**SOURCE EXTRACT**
BEGIN

Sometimes the most simple objects will give rise to recollections, which become the causes of many interesting reflections. Thus I never see the fragment of Pompey's pillar, which a friend brought me from Alexandria, but I recal the history, in miniature, of that celebrated city. On the banks of the Severn, I have recalled the image of Sabrina and Comus; and while at Merthyr, (abounding in furnaces and iron mines), it were almost impossible to forbear associating it with the regions of Baliol and Moloch :

Seest thou yon dreary plain, forlorn and wild,
The seat of desolation, void of light,

Save what the glimmering of the livid flames
Casts pale and dreadful?

A cottage in ruins, belonging to an old French officer, who, after sharing the fortunes of Charles XII., led the life of a peasant in Finland, affected St. Pierre, more than all the palaces of St. Petersburgh. The sight of an old man, playing upon a harp, recalled to the recollection of Gray the massacre of the minstrels by Edward I.: and to this incidental circumstance are we indebted, for one of the finest odes in the English language. The view of a picturesque cottage at Chéneviere, also, by producing many delightful associations in the mind of Marmontel, was the origin of his writing the tale of the Shepherdess of the Alps,

IV.

END

**EXERCISE BRIEF**
Using the passage on objects and recollections, decide whether each statement below agrees with it. Reply yes or no for each one, and quote the exact words that settle the matter.
(a) The fragment of Pompey's pillar was brought from Alexandria by a friend.
(b) The palaces of St. Petersburgh affected St. Pierre more than the ruined cottage did.
(c) The old man whose sight brought the massacre of the minstrels to Gray's recollection was playing a harp.

**STORED DATA**
BEGIN

0.2094], ["C", 0.1667, 0.6667, 0.2225], ["C", 0.3333, 0.0, 0.2225], ["C", 0.1667, 0.1667, 0.2225], ["C", 0.3333, 0.5, 0.2225], ["C", 0.5, 0.8333, 0.2225], ["C", 0.5, 0.3333, 0.2225], ["C", 0.6667, 0.6667, 0.2225], ["C", 0.8333, 0.0, 0.2225], ["C", 0.6667, 0.1667, 0.2225], ["C", 0.8333, 0.5, 0.2225], ["C", 0.0, 0.8333, 0.2225], ["C", 0.0, 0.3333, 0.2225], ["H", 0.1667, 0.6667, 0.2448], ["H", 0.3333, 0.0, 0.2448], ["H", 0.1667, 0.1667, 0.2448], ["H", 0.3333, 0.5, 0.2448], ["H", 0.5, 0.8333, 0.2448], ["H", 0.5, 0.3333, 0.2448], ["H", 0.6667, 0.6667, 0.2448], ["H", 0.8333, 0.0, 0.2448], ["H", 0.6667, 0.1667, 0.2448], ["H", 0.8333, 0.5, 0.2448], ["H", 0.0, 0.8333, 0.2448], ["H", 0.0, 0.3333, 0.2448], ["Ta", 0.3009, 0.1962, 0.7795], ["Ca", 0.2276, 0.9824, 0.8411], ["O", 0.681, 0.3392, 0.6032], ["O", 0.9826, 0.9146, 0.86], ["O", 0.6921, 0.8624, 0.9653], ["O", 0.9284, 0.9808, 0.716], ["O", 0.3269, 0.4688, 0.8708], ["O", 0.3247, 0.6574, 0.6045], ["O", 0.8282, 0.68, 0.9663], ["O", 0.7202, 0.9944, 0.9164], ["O", 0.5262, 0.7451, 0.8852], ["Ca", 0.5016, 0.8221, 0.9354], ["O", 0.301, 0.8261, 0.9192], ["Ta", 0.8303, 0.2204, 0.8185], ["O", 0.1817, 0.6001, 0.8315], ["O", 0.5839, 0.0416, 0.7243], ["Ca", 0.5143, 0.1631, 0.9392], ["O", 0.4299, 0.1251, 0.865], ["O", 0.529, 0.8919, 0.7761], ["O", 0.3, 0.5211, 0.655], ["O", 0.3231, 0.1484, 0.9634], ["O", 0.9601, 0.2438, 0.7331], ["Ta", 0.5224, 0.5665, 0.8833], ["O", 0.4875, 0.4938, 0.9184], ["O", 0.3284, 0.1553, 0.6048], ["O", 0.2427, 0.0392, 0.6658], ["O", 0.7017, 0.872, 0.6593], ["Ca", 0.1987, 0.2083, 0.6349], ["O", 0.9811, 0.0656, 0.6593], ["O", 0.7491, 0.6815, 0.8871], ["Ca", 0.9652, 0.0021, 0.8123], ["O", 0.5107, 0.9966, 0.9654], ["O", 0.1458, 0.6751, 0.6458], ["O", 0.1529, 0.5339, 0.9131], ["O", 0.1517, 0.7952, 0.8682], ["O", 0.8301, 0.1719, 0.6043], ["O", 0.7576, 0.1255, 0.6533], ["O", 0.7879, 0.0438, 0.8351], ["Ta", 0.8581, 0.0399, 0.9441], ["Ta", 0.9805, 0.683, 0.6313], ["Ca", 0.7702, 0.9239, 0.8761], ["O", 0.8439, 0.6696, 0.6029], ["O", 0.9903, 0.3686, 0.6484], ["Ta", 0.7986, 0.3003, 0.6336], ["O", 0.1394, 0.8224, 0.6039], ["Ca", 0.28, 0.6792, 0.8762], ["O", 0.5598, 0.4221, 0.7146], ["O", 0.6863, 0.8531, 0.6047], ["O", 0.0987, 0.8591, 0.7128], ["O", 0.2354, 0.1748, 0.8158], ["Ca", 0.3393, 0.9771, 0.6301], ["Ta", 0.613, 0.4641, 0.7499], ["O", 0.0095, 0.5236, 0.9652], ["Ta", 0.1683, 0.5154, 0.6316], ["Ca", 0.2126, 0.3626, 0.9217], ["O", 0.5708, 0.4475, 0.8544], ["Ca", 0.2556, 0.4309, 0.8253], ["O", 0.983, 0.0171, 0.6056], ["O", 0.7608, 0.7991, 0.7975], ["O", 0.742, 0.1572, 0.7833], ["O", 0.1566, 0.821, 0.9664], ["Ta", 0.5648, 0.0827, 0.7597], ["O", 0.8086, 0.5823, 0.7582], ["O", 0.1649, 0.3588, 0.6047], ["Ca", 0.7473, 0.5357, 0.9325], ["O", 0.4927, 0.3657, 0.7845], ["Ta", 0.0699, 0.1538, 0.7348], ["O", 0.4196, 0.3346, 0.6528], ["Ta", 0.5999, 0.2936, 0.8674], ["O", 0.4725, 0.6214, 0.8122], ["O", 0.0871, 0.6173, 0.774], ["O", 0.9831, 0.9911, 0.968], ["O", 0.8698, 0.4299, 0.8059], ["O", 0.072, 0.8125, 0.8079], ["Ca", 0.4364, 0.2225, 0.689], ["O", 0.02, 0.2721, 0.8129], ["O", 0.2453, 0.306, 0.7579], ["O", 0.8374, 0.4981, 0.645], ["O", 0.9943, 0.698, 0.9146], ["O", 0.6438, 0.3245, 0.9042], ["Ta", 0.5773, 0.7451, 0.7843], ["O", 0.6633, 0.3466, 0.965], ["Ca", 0.5226, 0.6793, 0.6369], ["Ta", 0.1443, 0.6671, 0.9373], ["O", 0.9733, 0.8045, 0.658], ["O", 0.0872, 0.0414, 0.7672], ["O", 0.6585, 0.593, 0.654], ["O", 0.6443, 0.2891, 0.7529], ["O", 0.5119, 0.0007, 0.6041], ["Ta", 0.8221, 0.0036, 0.6336], ["O", 0.311, 0.6681, 0.9643], ["O", 0.6232, 0.2649, 0.654], ["O", 0.8461, 0.1773, 0.9665], ["O", 0.3778, 0.0696, 0.7688], ["O", 0.1717, 0.3318, 0.9651], ["Ta", 0.9568, 0.7378, 0.8747], ["O", 0.0142, 0.101, 0.919], ["O", 0.5609, 0.6198, 0.7557], ["O", 0.1933, 0.1703, 0.7057], ["O", 0.5173, 0.4972, 0.6043], ["Ca", 0.0367, 0.7994, 0.7567], ["Ta", 0.5961, 0.4282, 0.6356], ["Ca", 0.7663, 0.0393, 0.6965], ["O",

END

**REPLY TO THE TASK**
(a) Yes: "which a friend brought me from Alexandria"
(b) No: "affected St. Pierre, more than all the palaces of St. Petersburgh"
(c) Yes: "The sight of an old man, playing upon a harp, recalled to the recollection of Gray the massacre of the minstrels"